May I also reiterate the right hon. Lady’s thanks to the emergency services for their response in Streatham? I share her concern for the people who have been injured, both psychologically and physically, and thank her for the promise of co-operation in ensuring that the legislation can be brought forward effectively and swiftly. I assure her that the Government wish to work with the Opposition on this and that therefore her offer is received in the spirit in which is in intended. We will make every effort to ensure that the Opposition are satisfied with the way that we respond.

As to Select Committees, the European Scrutiny Committee will be set up at the same time as all the other Committees, which will be done as soon as is practicable. We attach great importance to proper scrutiny.

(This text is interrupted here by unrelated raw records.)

Task: estimate the r2SCAN-L result for ordered MgGe0.5Si0.5 (No. 38).
Answer: density of states within about 0.2 eV of the Fermi energy 0.331 states/eV per atom

Task: estimate the PBEsol result for VSi5C6 (No. 156).
Answer: elastic stiffness c13 77.44 GPa, elastic stiffness c33 481.5 GPa, elastic stiffness c44 101.3 GPa, largest single-site spin moment (m_max) 0.439 μ_B, Hill-averaged Poisson ratio 0.229 and vL (polycrystal) 10.84 km s⁻¹

Task: estimate the r2SCAN result for AuGeP2 (No. 122).
Answer: ρ(300 K) 50 μΩ-cm

Q: What does PET-OMat-S (machine-learned potential) give for ordered In0.25Al0.75As0.25Sb0.75 (No. 8) (remark: without LO-TO splitting)?
A: The top zone-centre optical mode is 332 cm-1.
First-principles data

[B3LYP-D4/C-PCM with 12 explicit outer waters] [Ge(C6H4O2)(OH)3]⁻ anion in water, trigonal bipyramidal, singlet, ligand bound by 2 phenolic O; ligand, in any protonation state: catecholate: mean bond length from Ge to the ligand's phenolic O = 1.913 Å, mean Ge–O(hydroxo) distance = 1.822 Å, nHB donated to outer-shell waters = 3, no. of H-bonds accepted from outer H₂O = 7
Ta in Im-3m
functional: DFT (PBE)
electronic density of states near the Fermi level (within about 0.2 eV): 1.353 states/eV per atom
mean Fermi speed: 5.849 10⁵ m/s

TaN in P-62m
functional: WC
remark: doubtful
electronic density of states near the Fermi level (within about 0.2 eV): 0.096 states/eV per atom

{"formula": "RbTlSc2Te4", "sg": "P-6m2", "xc": "DFT (PBEsol)", "remark": "doubtful", "ε_∞ (isotropic average)": 10.48, "directionally averaged long-wavelength refractive index": 3.237}
{"formula": "MoFe2Pt", "sg": "I-4m2", "xc": "SevenNet-l3i5 (machine-learned potential)", "formation enthalpy [eV/atom]": -0.13}
{"formula": "RhRu6Pt", "sg": "P-6m2", "xc": "DFT (r2SCAN)", "average volume per atom [Å³/atom]": 13.7}
{"formula": "PuIn2", "sg": "Cmmm", "xc": "DFT (PBEsol)", "remark": "not the ground state", "a [Å]": 5.073, "unit-cell parameter b [Å]": 8.818, "c-axis lattice parameter [Å]": 3.151, "crystallographic density D_x [g/cm³]": 11.16, "mean nearest-neighbor separation [Å]": 2.999, "minimum first-shell distance around Pu [Å]": 3.151}
{"formula": "ordered Hf0.5Ti1.5N", "sg": "P4mm", "case": "uniaxially strained by +2.25% along [001], zero transverse strain", "xc": "hybrid DFT (HSE06)", "near-Fermi-level density of states (DOS, window half-width ≈ 0.2 eV) [states/eV per atom]": 0.342, "total energy per atom referenced to zero strain [meV atom⁻¹]": 6.041, "uniaxial stress (+ tensile, − compressive) [GPa]": 6.462}
{"formula": "PdCu15", "sg": "P-6m2", "xc": "DFT (PBEsol)", "remark": "without LO-TO splitting", "highest phonon wavenumber at q = 0 (without LO–TO splitting) [1/cm]": 278}
{"formula": "TaCoCu2", "sg": "Pmmn", "xc": "SevenNet-l3i5 (machine-learned potential)", "formation enthalpy [eV/atom]": -0.08}
{"formula": "Y4Au2ZnGa", "sg": "R-3m", "xc": "DFT (PBEsol)", "average volume per atom [Å³/atom]": 22.4}
{"formula": "Ta2MoSi2C5", "sg": "P3m1", "xc": "DFT (PBEsol)", "a [Å]": 3.194, "c-axis lattice parameter [Å]": 27.68, "crystallographic density D_x [g/cm³]": 7.798, "mean nearest-neighbor separation [Å]": 1.966}
{"formula": "HfNi6As", "sg": "P4/mmm", "xc": "MACE-MPA-0 (machine-learned potential)", "elastic constant C44 [GPa]": 88.36, "ν_H": 0.309, "polycrystalline longitudinal sound velocity [km/s]": 5.218, "v_t (polycrystal) [km/s]": 2.741, "Debye characteristic temperature from elastic data [K]": 396.1}
{"formula": "CsCl-type strontium monoxide", "case": "pressurized to 10 GPa", "xc": "DFT (PBEsol)", "effective mass of electrons [m₀]": 0.46, "experimental value": "SrO (Fm-3m) at ambient pressure: electron mass = 0.77 m_e (polaron, Hall mobility)"}
{"formula": "Nb6FeBi2", "sg": "P-62m", "xc": "DFT (r2SCAN)", "crystallographic density D_x [g/cm³]": 10.05, "mean nearest-neighbor separation [Å]": 2.705, "a [Å]": 7.524, "c-axis lattice parameter [Å]": 3.474, "first-shell ⟨d⟩ at the Nb site [Å]": 3.026}
{"formula": "Ta3Co7RuAl", "sg": "P3m1", "xc": "DFT (PBEsol)", "average volume per atom [Å³/atom]": 12.4}
{"formula": "magnesium antimonate", "sg": "P-421m", "xc": "SevenNet-0 (machine-learned potential)", "formation enthalpy [eV/atom]": -1.68, "experimental value": "MgSb2O6 (P42/mnm): formation enthalpy = -1733 kJ/mol (at 298 K, from the Gibbs energy and entropy)"}
{"formula": "Pb4Sn3Se2Te5", "sg": "R3m", "xc": "N12", "remark": "doubtful: the cell may not be fully relaxed", "theoretical direct gap E_g,dir [eV]": 0.350}
{"formula": "BaLa2Co", "sg": "R-3m", "xc": "hybrid DFT (HSE06)", "average volume per atom [Å³/atom]": 38.1}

The right hon. Lady asked me about events at Downing Street and the briefings that have been given, and referred kindly to my antecedents in this area. With reference to my antecedents in this area, it is perfectly normal for journalists to be given different briefings. Sometimes some journalists are briefed, sometimes specific journalists are briefed, and sometimes there is a general lobby briefing. That has been going on since my father joined the lobby in the 1950s, which really is a reasonably long time ago—although not quite as long ago as when my right hon. Friend Sir Edward Leigh was referring to in earlier proceedings. What went on was perfectly normal. David Frost is a special adviser, it is routine for special advisers to give briefings to specialist journalists, and that was precisely what was happening.

As for COP26, the Prime Minister is taking a personal interest in this. It is a matter to which he is personally deeply committed. He gave detailed responses yesterday in response to six questions from the Leader of the Opposition, and it would seem, dare I say it, otiose for me to repeat the wise words of the Prime Minister.

I am very interested in what the right hon. Lady said about local authorities and the use of personal data, and I share her concern, although I must confess that I was previously unaware of this issue. Local authorities have a duty to be careful about the personal data they pass on, and I think this is a matter for the Information Commissioner.

With regard to Nazanin Zaghari-Ratcliffe, the junior Minister in the Foreign Office spoke to the Iranian embassy earlier in the week. There is a continued correspondence flow of representations, but we must always remember that the Iranian Government are behaving unlawfully under international law in holding Mrs Zaghari-Ratcliffe. We have to keep on pressing, but when a state of that kind refuses to follow international norms, there are limits to what the Government can do. I deeply regret that, but I assure the right hon. Lady that the Government will continue to press, and I hope that the Iranian Government will eventually be shamed into behaving properly.